T'S A LIVING… BUT IT'S NOT A LIFE #9.6
J Church / Honey Bear Records Newsletter
Summer '01 - Let It Blurt

 

MARGARET

I don't want to really dwell on this. I just found out my friend Margaret Kilgallen passed away the other day. I'm still in a bit of shock. Margaret was my age and is probably best known for her paintings, which have been shown in galleries everywhere. Along with her partner, Barry McGee, she had a highly celebrated show last year at LA's Armand Hammer Museum down in Westwood.

I really only knew her through Barry and his sister, Kim, who was our old roadie. The three of them made up a certain team of people that I always admired. Some of the nicest people you'll ever meet. I truly mean that.

Her paintings are a great testament to her life and ability to communicate ideas through her personality. Often painted with spray paint or house paint, she also often used random materials as canvasses. There was a definite lo-fi feel, which along with her use of striking and often abstract female images, and arcane typography communicated a demented joyful feeling. The joy was in conflict with the content of the art. There was a challenge being made in her art. But the challenge was inadvertent and in turn the art became truly revealing.

The timing of her death is unbelievably tragic. Just a month ago she had graduated from Stanford and had given birth to her and Barry's first child. I guess there's really nothing else for me to say.

 

STUFF

Meaty, Beaty, Shitty Sounding will be out in about three weeks. I'm pretty excited about it. It's a very lo-tech release, as I really haven't got the funds to hire a publicist and do it up right. It's a shame, because I think people will find that this, though a singles collection, is probably our best full-length release in years. I'll have a few available through my mail order. But, any decent record store should have it. Revolver exclusively distributes it, so any decent record store should have it…

Okay, so New Disorder Soda is out. It's a cool little CD compilation that we've got a track on. Our song is Palm Tree which is an outtake from One Mississippi. It's a cool song and I really dig the lyrics, which I wrote while wandering around downtown LA a few years back. There's more cool stuff here with, as far as I can tell, unreleased material from What Happens Next, Songs For Emma, Talk Is Poison and loads more. It also features Pirx The Pilot, which is Ernst's cool new band. I'll try to review their new CD next time around. You can get the comp from New Disorder at: 115 Bartlett St., San Francisco, CA 94110

 

ALL THE NEWS FIT TO PRINT

The first version of my article on the Mob was in Maximum Rock N Roll in issue #218. That issue also featured my interview with Jon Moritsugu. Next up will be the first half of my article on Flowers In The Dustbin which Arwen told my they split in half as it was too long. Look for it in #219.

Problem requirements: According to the newsletter, which album is the song "Palm Tree" an outtake from?

Data section:

Relaxed surfaces of Li2MgGeO4 (Pc)

Miller indices refer to the conventional cell with roughly a = 5.0 Å, b = 5.4 Å, c = 8.1 Å, beta = 128.2°. A slab's termination, or an adsorbate's site, needn't be the most stable one. Unless it was free, the lattice is the bulk crystal's, which may come from another functional.

A (010) slab (4 Ge, 8 Li, 4 Mg and 16 O atoms), relaxed in r2SCAN:
32
Lattice="4.9909 0 0 -0.0199 6.358 0 0 0 23.453" pbc="T T F"
O 3.027 1.453 7.262
O 3.061 4.858 7.285
Mg 4.92 1.59 7.374
Li 4.893 4.767 7.428
Ge 2.484 6.302 8.027
O 0.705 6.353 8.003
Li 2.499 3.207 8.059
O 0.521 3.172 8.261
O 3.015 0.003 9.735
Li 0.01 0.004 9.901
Ge 4.956 3.191 9.943
O 3.203 3.197 9.976
Li 2.502 1.579 10.735
O 0.532 1.74 10.761
O 0.532 4.643 10.758
Mg 2.501 4.809 10.805
Mg 0.015 1.63 12.648
O 3.037 1.464 12.695
Li -0.004 4.758 12.718
O 3.017 4.919 12.692
O 0.717 0.018 13.477
Ge 2.471 0.012 13.51
Li 2.496 3.183 13.552
O 0.51 3.182 13.718
O 3.006 6.351 15.192
Li 0.013 0.028 15.394
Ge -0.002 3.123 15.426
O 3.211 3.174 15.45
Li 2.408 1.588 16.025
Mg 2.415 4.769 16.079
O 0.576 1.679 16.168
O 0.522 4.632 16.191

A (011) slab (6 Ge, 12 Li, 6 Mg and 24 O atoms), relaxed in r2SCAN with the first 16 atoms held:
48
Lattice="4.9909 0 0 -0.0199 8.3853 0 0 0 26.011" pbc="T T F"
Li 2.513 4.151 11.305
O 0.531 4.212 11.409
Mg 0.024 2.331 11.607
O 3.048 2.259 11.77
Mg 2.509 7.132 12.314
O 0.542 6.959 12.361
Ge 4.974 5.311 12.665
O 3.214 5.358 12.696
O 0.728 1.687 13.304
Ge 2.489 1.711 13.355
O 3.051 0.066 13.652
Li 0.011 8.323 13.742
O 0.545 4.77 14.247
Li 2.516 4.662 14.36
O 3.037 2.788 14.629
Li 0.028 2.882 14.706
O 0.52 0.636 7.226
Li 2.381 0.471 7.334
O 2.971 7.071 7.603
Mg 4.871 7.268 7.615
O 0.498 3.413 8.186
O 3.183 1.791 8.41
Mg 2.386 3.514 8.374
Ge 4.955 1.765 8.459
O 0.678 6.474 9.133
Ge 2.433 6.529 9.209
O 3.027 4.896 9.476
Li 4.965 4.755 9.658
O 0.511 1.216 10.034
Li 2.506 1.104 10.298
O 3 7.624 10.434
Li -0.008 7.708 10.672
Li 2.517 7.682 15.527
O 0.535 7.785 15.477
O 3.053 5.817 15.834
Mg 0.04 5.918 15.81
O 0.589 2.135 16.432
Mg 2.545 2.288 16.505
Ge 0.05 0.479 16.819
O 3.276 0.529 16.806
O 0.798 5.218 17.459
Ge 2.573 5.28 17.5
Li 0.022 3.507 17.72
O 3.165 3.648 17.675
O 0.661 8.289 18.305
Li 2.509 8.093 18.408
O 3.18 6.388 18.66
Li 0.04 6.567 18.738

A (032) slab (14 Ge, 28 Li, 14 Mg and 56 O atoms), relaxed in r2SCAN with the first 48 atoms held:
112
Lattice="4.9909 0 0 -0.0598 21.9858 0 0 0 26.953" pbc="T T F"
O 3.017 5.799 11.795
O 0.525 7.817 11.794
Mg 0.024 0.404 11.903
Li 2.513 2.248 11.95
Li 0.008 5.876 11.888
Li 2.496 7.69 11.884
O 3.011 11.545 11.904
O 0.688 13.203 11.867
Ge 2.449 13.216 11.922
Ge 4.935 16.882 11.923
O 0.502 18.558 11.935
Mg 2.47 18.736 11.921
Li -0.009 11.402 11.968
O 3.174 16.922 11.963
O 3.048 0.303 12.05
O 0.531 2.289 12.064
O 2.997 14.034 13.376
O 0.505 16.052 13.375
O 0.669 21.438 13.448
Ge 4.974 3.131 13.504
O 3.214 3.171 13.544
O 0.542 4.807 13.516
Mg 2.509 4.985 13.502
Mg 0.004 8.639 13.484
Li 2.493 10.483 13.531
Li -0.012 14.111 13.469
Li 2.476 15.925 13.465
Li -0.029 19.637 13.549
O 2.991 19.78 13.485
Ge 2.429 21.451 13.503
O 3.028 8.537 13.631
O 0.511 10.524 13.645
O 3.037 0.283 14.957
Li 0.028 0.361 15.05
Li 2.516 2.174 15.046
O 0.545 2.301 14.956
O 0.708 7.687 15.029
Li 0.011 5.886 15.13
O 3.031 6.029 15.066
Ge 2.469 7.7 15.084
O 3.194 11.406 15.125
Ge 4.955 11.366 15.085
O 0.522 13.042 15.097
Mg 2.49 13.22 15.083
Mg -0.016 16.874 15.065
Li 2.473 18.718 15.112
O 3.008 16.772 15.212
O 0.491 18.758 15.226
O 2.951 19.556 7.303
Mg 4.844 19.743 7.335
O 0.468 21.548 7.293
Li 2.327 21.318 7.402
Ge 4.958 0.431 8.709
O 3.189 0.47 8.677
Ge 2.431 18.615 8.733
O 0.657 18.667 8.66
O 0.5 2.107 8.759
O 3.016 17 8.763
O 3.004 5.813 8.893
Mg 4.903 5.988 8.9
Li 2.401 7.621 8.949
O 0.54 7.773 8.909
Mg 2.386 2.156 8.971
Li 4.845 17.006 8.965
O 2.946 19.538 10.16
O 0.455 21.59 10.159
O 3.041 3.318 10.301
O 0.703 4.932 10.252
Ge -0.015 8.653 10.333
O 3.202 8.696 10.268
O 0.523 10.315 10.328
Li 2.464 15.998 10.313
Li 4.976 3.138 10.439
Ge 2.46 4.973 10.364
O 2.988 14.007 10.433
O 0.489 16.041 10.447
Li -0.047 19.607 10.362
Li 2.452 21.385 10.364
Mg 2.411 10.417 10.541
Mg 4.877 14.245 10.516
O 0.561 10.479 16.437
O 3.02 8.542 16.52
Li 2.397 10.372 16.474
O 3.076 14.28 16.537
Li 4.924 14.182 16.602
O 0.718 15.878 16.594
O 0.516 21.278 16.624
O 3.052 3.038 16.722
Mg 0.04 3.133 16.705
Li 0.016 8.677 16.697
Ge 2.492 15.929 16.715
Ge -0.032 19.581 16.722
O 3.193 19.629 16.681
Mg 2.476 21.42 16.705
Li 2.522 4.904 16.761
O 0.524 5.038 16.774
Li 0.016 0.409 18.133
O 3.159 0.553 18.108
Mg 2.452 7.599 18.115
O 3.077 16.756 18.092
Li 4.934 16.979 18.128
Li 2.431 18.51 18.101
O 0.579 18.741 18.085
O 0.794 2.141 18.199
O 0.555 7.55 18.184
Ge 2.57 2.188 18.253
Ge 0.038 5.85 18.298
O 3.254 5.914 18.318
O 3.176 3.051 19.605
O 0.658 5 19.648
Li 0.034 3.215 19.703
Li 2.497 4.752 19.701

A (10-2) slab (6 Ge, 12 Li, 6 Mg and 24 O atoms), relaxed in r2SCAN with the first 18 atoms held:
48
Lattice="5.4671 0 0 0 8.0952 0 0 0 26.0795" pbc="T T F"
Li 0.875 0.002 11.08
Li 4.592 4.049 11.08
O 4.501 0.429 11.635
O 0.966 4.477 11.635
Mg 1.833 2.788 12.069
Mg 3.634 6.836 12.069
O 3.708 3.011 12.558
O 1.759 7.058 12.558
Ge 4.555 1.531 13.009
Ge 0.912 5.578 13.009
O 0.756 1.881 13.43
O 4.711 5.929 13.43
Li 1.774 0.305 14.01
Li 3.693 4.353 14.01
O 3.711 0.739 14.344
O 1.756 4.787 14.344
Li 0.875 3.091 15
Li 4.592 7.139 15
Li 4.75 1.034 7.327
O 4.472 5.735 7.59
O 0.981 1.545 7.657
Mg 3.631 4.332 8.537
Mg 1.928 0.213 8.673
O 3.829 0.173 8.662
O 1.782 4.133 8.742
Ge 0.919 2.684 9.008
Ge 4.635 6.72 8.989
O 4.699 2.974 9.414
O 0.809 7.026 9.516
Li 1.69 5.434 10.142
Li 3.821 1.438 10.179
O 1.749 1.69 10.277
O 3.747 5.805 10.266
O 0.939 7.514 15.395
O 4.447 3.456 15.575
Mg 3.691 1.746 16.074
Mg 1.804 5.893 16.061
O 3.761 6.116 16.276
O 1.797 1.883 16.518
Ge 0.95 0.371 16.902
Ge 4.431 4.619 16.935
O 4.773 0.744 17.325
O 0.671 4.793 17.336
Li 1.77 3.285 17.749
Li 3.68 7.416 17.71
O 1.838 7.39 17.953
O 3.289 4.261 18.191
Li 1.852 5.619 18.611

Solution to the exercise: One Mississippi